State Senator Hiram Monserrate has escaped prison time and has been sentenced to three years' probation by a Queens judge.
Monserrate must also pay a $1000 fine, do 250 hours of community service and attend 52 weeks worth of a batterer's prevention program.
The legislator had faced a maximum of a year behind bars for his misdemeanor third-degree reckless assault conviction for assaulting his girlfriend.
Under state law, a defendant sentenced to more than 60 days in jail (or four months of jail on weekends only) cannot also receive probation and/or counseling.
"I am a flawed person," Monserrate told the court. "I cannot change the past but I can alter the future," said the senator, speaking in a somber, occasionally teary voice.
He added, "what happened is my fault and I take responsibility. I'm so sorry for the harm Karla (Giraldo) has endured and suffered. I love her very much."

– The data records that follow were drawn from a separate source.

Machine-learning estimates, not calculations

Within ML-estimated r²SCAN+rVV10, Pnma GdScO3(110) on P42/m La2Pd2O5(110) is found to have a work of separation of 1.71 J/m².
Within ML-estimated r²SCAN+rVV10, MgCu2-type ScNi2(111) with an orthorhombic V6Si5(110) overlayer is found to have a work of separation of 4.24 J/m².
tetragonal Ba2ZnN2(001) with an orthorhombic Cu3Sn(001) overlayer was studied in ML-estimated r²SCAN+rVV10 (remark: this method failed a lab check: work of separation), where its work of separation equals 1.27 J/m².
Fm-3m Rh2P(110) on Fd-3m YPt2(110) was studied in ML-estimated r²SCAN+rVV10, where its work of separation equals 3.36 J/m².
Within ML-estimated r²SCAN+rVV10, hexagonal Ta4AlC3(0001) with a Cu3Au-type NbIr3(110) overlayer is found to have a work of separation of 6.25 J/m².
Within ML-estimated r²SCAN+rVV10, orthorhombic CaCl2(100) with a tetragonal LaCuOS(001) overlayer is found to have a work of separation of 0.53 J/m².
β-Ta2N(10-10) with a trigonal Ti3O(10-10) overlayer was studied in ML-estimated r²SCAN+rVV10, where its work of separation equals 5.69 J/m².
Within ML-estimated r²SCAN+rVV10, L12 ThRh3(100) with a cubic SrHg(111) overlayer is found to have a work of separation of 2.8 J/m².
Within ML-estimated r²SCAN+rVV10, Fd-3m LiGa(100) on R-3m PtCoO2(11-20) is found to have a work of separation of 2.73 J/m².
4H SiC(0001)A with a cubic ThN(111) overlayer was studied in ML-estimated r²SCAN+rVV10 (remark: this method failed a lab check: work of separation), where its work of separation equals 4.45 J/m².
Within ML-estimated r²SCAN+rVV10, trigonal Rb2PtC2(10-10) with a tetragonal Nb3Si(100) overlayer (remark: this method failed a lab check: work of separation) is found to have a work of separation of 0.97 J/m².
cubic Li2Se(110) with an orthorhombic K2PtS2(011) overlayer was studied in ML-estimated r²SCAN+rVV10, where its work of separation equals 0.33 J/m².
Machine-learning estimates, not calculations

ML-estimated r2SCAN+rVV10 run on film of Ti(0001) on SrO(001) (rock salt type) (remark: this method failed a lab check: a work of adhesion's change between two substrates) finished: work of separation = 1.54 J/m²
ML-estimated r2SCAN+rVV10 run on LaCd(111) [Pm-3m] grown on BaTiO₃(100) [P4mm] (remark: this method failed a lab check: work of separation) finished: work of separation = 2.75 J/m²
ML-estimated r2SCAN+rVV10 run on film of CuAu(101) on Sr-terminated SrMoO₃(001) (cubic perovskite type) (remark: this method has passed no lab check, and failed one on pairs that react) finished: work of separation = 1.35 J/m²
ML-estimated r2SCAN+rVV10 run on WSe₂(0001) [P6₃/mmc] grown on Ca₃BiN(110) [Pm-3m] finished: work of separation = 0.57 J/m²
Estimated by a model fitted to DFT

When Th(111) on hexagonal CdS(10-10) is calculated with surrogate r2SCAN+rVV10 (remark: this method failed a lab check: work of separation), the work per unit area to separate the interface into two free surfaces is 1.5 J/m2.
When BaAg5(0001) on TaNi2(001) is calculated with surrogate r2SCAN+rVV10, the work per unit area to separate the interface into two free surfaces is 2.88 J/m2.
When Ta2Si(112) on SrCO3(100) is calculated with surrogate r2SCAN+rVV10 (remark: this method failed a lab check: work of separation), the work per unit area to separate the interface into two free surfaces is 1.32 J/m2.
We ran surrogate r2SCAN+rVV10 on Pd(001) on Al-ended Ta2AlC(0001) (211 MAX structure) (remark: this method has passed no lab check, and failed one on pairs that react) and found that its reversible work per unit area to separate the interface into two free surfaces is 5.27 J/m2.
We ran surrogate r2SCAN+rVV10 on Fm-3m DyH2(110) on R-3m KNdS2(10-14) (remark: this method failed a lab check: work of separation) and found that its work per unit area to separate the interface into two free surfaces is 0.77 J/m2.
We ran surrogate r2SCAN+rVV10 on P63/mmc Ti3SiC2(0001) on R-3m Ba2NF(01-12) (remark: this method failed a lab check: work of separation) and found that its work per unit area to separate the interface into two free surfaces is 0.93 J/m2.
When NiAl(110) on V8N(100) is calculated with surrogate r2SCAN+rVV10, the work per unit area to separate the interface into two free surfaces is 4.28 J/m2.
When PbTe(100) on CaF2(111) is calculated with surrogate r2SCAN+rVV10, the work per unit area to separate the interface into two free surfaces is 0.27 J/m2.
When β-W(111) on SrF2(111) is calculated with surrogate r2SCAN+rVV10 (remark: this method failed a lab check: work of separation), the work per unit area to separate the interface into two free surfaces is 1.47 J/m2.
When P4/mbm Mo3B2(100) on C2/c BiVO4(11-1) is calculated with surrogate r2SCAN+rVV10 (remark: this method failed a lab check: work of separation), the work per unit area to separate the interface into two free surfaces is 2.28 J/m2.
When Fm-3m LiCl(100) on P21/m Bi2In4S9(100) is calculated with surrogate r2SCAN+rVV10, the work per unit area to separate the interface into two free surfaces is 0.2 J/m2.
When cubic CuI(110) on SrHfO3(001) is calculated with surrogate r2SCAN+rVV10, the work per unit area to separate the interface into two free surfaces is 0.83 J/m2.
When HfSi(210) on AlN(11-20) is calculated with surrogate r2SCAN+rVV10 (remark: this method failed a lab check: work of separation), the work per unit area to separate the interface into two free surfaces is 2.2 J/m2.
When In(101) on RuB2(110) (ruthenium diboride structure) is calculated with surrogate r2SCAN+rVV10 (remark: this method has passed no lab check, and failed one on pairs that react), the reversible work per unit area to separate the interface into two free surfaces is 1.8 J/m2.
We ran surrogate r2SCAN+rVV10 on WB(001) on Pt2Ge3(100) and found that its work per unit area to separate the interface into two free surfaces is 2.92 J/m2.
We ran surrogate r2SCAN+rVV10 on I41/amd NbBO4(100) on Fm-3m ZrO2(111) and found that its work per unit area to separate the interface into two free surfaces is 1.22 J/m2.
We ran surrogate r2SCAN+rVV10 on In(001) on Cu3TaTe4(100) (remark: this method failed a lab check: work of separation) and found that its work per unit area to separate the interface into two free surfaces is 0.68 J/m2.
We ran surrogate r2SCAN+rVV10 on TiTc(100) on CoSi2(110) and found that its work per unit area to separate the interface into two free surfaces is 4.67 J/m2.
When YB12(110) on AlSb(110) is calculated with surrogate r2SCAN+rVV10 (remark: this method failed a lab check: work of separation), the work per unit area to separate the interface into two free surfaces is 1.74 J/m2.
We ran surrogate r2SCAN+rVV10 on Ba3SnO(110) on Hf3AlN(010) and found that its work per unit area to separate the interface into two free surfaces is 1.54 J/m2.
We ran surrogate r2SCAN+rVV10 on YB12(100) on PrCd(100) and found that its work per unit area to separate the interface into two free surfaces is 3.28 J/m2.
When IrGe4(0001) on Ta(110) is calculated with surrogate r2SCAN+rVV10, the work per unit area to separate the interface into two free surfaces is 3.92 J/m2.
We ran surrogate r2SCAN+rVV10 on Dy(0001) on Cr5B3(101) and found that its work per unit area to separate the interface into two free surfaces is 4.33 J/m2.
When KInTe2(110) on MgH2(101) is calculated with surrogate r2SCAN+rVV10, the work per unit area to separate the interface into two free surfaces is 0.46 J/m2.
Machine-learning estimates, not calculations

## monoclinic HfO2 in P21/c, Ba on Hf's site next to Sr on Hf's site
estimated HSE06 hybrid DFT results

Judge William Erlbaum told him to "curb your anger."
But before pronouncing the sentence that does not include jail time, Judge Erlbaum declared: "He doesn't get a break. He doesn't get a handout. He gets what anybody would get in the same situation. A sentence that includes probation is appropriate. It's appropriate!"
Earlier, Monserrate's girlfriend/victim Karla Giraldo, who was in court for the sentencing, had said "I want to be with him and I want to continue my normal life. We would like to get married."
Despite that, an order of protection was continued in the case.
It is close to a year since Monserrate assaulted Giraldo in his apartment building, then dragged her outside.
He was acquitted of more serious felony assault charges resulting from the initial dispute that prosecutors said was triggered by a jealous rage that left Girardo needing about 40 stitches on her face.
Giraldo testified that the injuries were the result of an accident.
Some lawmakers and women's rights organizations have called for Monserrate's resignation and/or dismissal from the senate. The freshman Democrat could have lost his Senate seat automatically if he'd been convicted of the more serious charge, second-degree felony assault.